Chancellor Robert Corlew III ruled this week that 17 plaintiffs challenging zoning approval for construction of a new Islamic Center of Murfreesboro failed to prove they are being harmed by the project, the Daily News Journal reported.
At a county commission meeting last August, some of the plaintiffs warned about dangers of Islamic law “including but not limited to death edicts to apostates, death edicts to homosexuals, death edicts to women who have been subject to rape, allowance of youth brides, amongst other reprehensible sections.”
“We must note that, under the law, the Plaintiffs have not demonstrated a loss different from that which is common to all citizens of Rutherford County,” Corlew wrote in his ruling. “That Islam is a religion has been proven in this case. That the county ordinance allows construction of a church or place of meeting within a residential planning zone as a matter of right in this case is further undisputed.”

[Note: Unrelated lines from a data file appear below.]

DFT results

HSE predicts that Co7Ge2PdSi2 in Pm (remark: doubtful: the cells may be in different spin or electronic states, so their differences needn't come from the stated change) has an electronic DOS in a window of about ±0.4 eV centered on the Fermi energy of 0.193 states/eV per atom, a spin polarization near the Fermi level of 11.63 % and a largest local magnetic moment (spin contribution) of 1.748 Bohr magnetons.

GAM gives the (11-20) surface plane of AsLaNZn in P63mc (10.0 Å film) an electronic DOS in a window of about ±0.2 eV centered on the Fermi energy of 0.833 states/eV per atom.

BEEF-vdW gives Cu2MgO8V2 in C2/m (remark: not the ground state) an electronic DOS in a window of about ±0.4 eV centered on the Fermi energy of 0.176 states/eV per atom, a spin polarization near the Fermi level of -59.00 % and a largest local magnetic moment (spin contribution) of 0.527 Bohr magnetons.

MACE-MPA-0 (machine-learned potential) gives Pd at the Co position (Pd_Co) in CoIrLa6 in R-3 (1 in 4) a substitution energy E_sub of -0.9 eV.

GGA-PBEsol predicts that Sn at the In position (Sn_In) (site 2 of 3) in AlAsIn3N3 in Pm (under +2.4% of biaxial strain in the (100) plane (on the ordered crystal's own axes), 16.7% Sn) has a length of lattice vector a of 5.805 Å, a unit-cell edge length b of 3.747 Å, a c lattice constant of 6.414 Å, an average of the 3 shortest interatomic distances from the doping site of 2.171 Å and an atomic volume change ΔΩ/Ω_0 of 0.549 %.

GGA-PBEsol predicts that the (100) surface plane of Ga3V in I4/mmm (7.4 Å film) has a workfunction of 4.6 eV.

rVV10 gives Sb at the Te position (Sb_Te) (site 4 of 5) in Pt5S2Se3Te5 in P3m1 (1 in 15) an electronic DOS in a window of about ±0.4 eV centered on the Fermi energy of 0.348 states/eV per atom.

HSE predicts that Ca4LuB3O10 in Cm has a length of lattice vector a of 8.047 Å, a unit-cell edge length b of 15.99 Å and a c lattice constant of 3.499 Å.

r²SCAN predicts that Al at the Zn position (Al_Zn) (next to 4 Ca and 4 Sr) in Ca3SrZn2 in P4mm (1 in 8) has a substitution energy E_sub of 0.1 eV.

HSE gives Ge2Rh5Si in Pbam an electronic DOS in a window of about ±0.4 eV centered on the Fermi energy of 0.386 states/eV per atom.

r²SCAN+rVV10 predicts that the (110) surface plane of Ni3SbSn2 in Cmcm (11.8 Å film) has an electronic DOS in a window of about ±0.2 eV centered on the Fermi energy of 0.544 states/eV per atom.

BEEF-vdW gives Na at the Sr position (Na_Sr) (next to 3 Au and 4 Cu) in AuCuSr2 in P21/m (1 in 16) an electronic DOS in a window of about ±0.4 eV centered on the Fermi energy of 0.513 states/eV per atom.

GGA-PBEsol gives P at the C position (P_C) in CMo4N4Ta in P3m1 (1 in 4) an electronic DOS in a window of about ±0.4 eV centered on the Fermi energy of 0.416 states/eV per atom.

HSE12s+SOC gives a slab model of the (100) surface of Ag2CuMg (about 10 Å thick ({110} on the underlying tetragonal axes), with Cd for the outermost Ag) a calculated energy gap of 0.0 eV.

HSE predicts that a neutral Cd vacancy defect (Vac_Cd) (next to 2 S and 2 Te) in Cd2Hg2STe3 in Pmm2 (32-atom cell, from the pure elements) (remark: doubtful: it includes the strain energy of another functional's geometry) has an E_f of 3.3 eV.

GGA-PBEsol predicts that Li substituting for Mg (9-fold site) in Mg4La3Sc in P4/mmm (12.5% Li) has an electronic DOS in a window of about ±0.4 eV centered on the Fermi energy of 1.058 states/eV per atom.

r²SCAN predicts that a neutral F vacancy in TaO2F in Imma (32-atom cell, from the pure elements) has an E_f of 6.2 eV.

r²SCAN gives neutral antisite Cu on the Si sublattice (Cu_Si) in BaCuSi in P213 (24-atom cell) an average outward relaxation of the first-neighbor shell around the defect of 0.141 Å and a maximum change in position of a host atom of 0.144 Å.

r²SCAN gives Re at the Al position (Re_Al) (4-fold site) in brownmillerite-type Al2Ca2O5 (1 in 8) a calculated energy separation between the highest filled and lowest empty states of 0.805 eV.

HISS gives NpOs2Si2 in I4/mmm an electronic DOS in a window of about ±0.2 eV centered on the Fermi energy of 0.369 states/eV per atom, a spin polarization near the Fermi level of 2.71 % and a largest local magnetic moment (spin contribution) of 3.706 Bohr magnetons.

GAM gives the (0001) surface of Sr3CoC3N3 in P63/m (5.3 Å film) a VBM depth below vacuum of 2.3 eV.

GGA-PBEsol gives the (110) surface of TiRuRhZn in P4mm (8.6 Å film) a surface formation energy of 2.3 J/m2.

r²SCAN gives IrPdPtAgO6 in R3 a mean atomic volume of 12 Å³/atom.

r²SCAN+D3(BJ) gives a two-dimensional crystal of PSe4Y in P-1 (2 layers) an average nearest-neighbour interatomic distance of 2.305 Å, a vertical height h between the lowest and highest atoms of 12.62 Å and a mean layer spacing of 7.120 Å.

The only part of the lawsuit left standing is a question of whether the Rutherford County Regional Planning Commission gave adequate notice before approving the mosque’s site plan under Tennessee’s Sunshine Law. County officials opted to advertise the meeting in the Murfreesboro Post, a free weekly newspaper that plaintiffs contend does not meet qualifications for a “newspaper of general circulation.”
Soon after the vote, someone vandalized a sign at the construction site announcing it as home of the future mosque by painting the message “Not Welcome” over it. In June the sign was vandalized a second time, this time slashed in two. In August four pieces of heavy equipment at the site were doused with an accelerant and burned.
Imam Ossama Bahloul said he hopes the judge’s decision will allow the community to move forward in peace.
The Islamic Center of Murfreesboro has been a part of the city’s religious community for many years, but plans to relocate from overcrowded facilities inside the city limits to a 15-acre campus -- with plans for mega-church style amenities like athletic fields, a gym and a swimming pool -- raising questions about possible sources of outside funding.
Mosque opponents at a court hearing last fall argued that Islam isn’t a religion at all, but rather a political system aimed toward world domination. The dispute has garnered widespread media attention, including a recent hour-long documentary on CNN.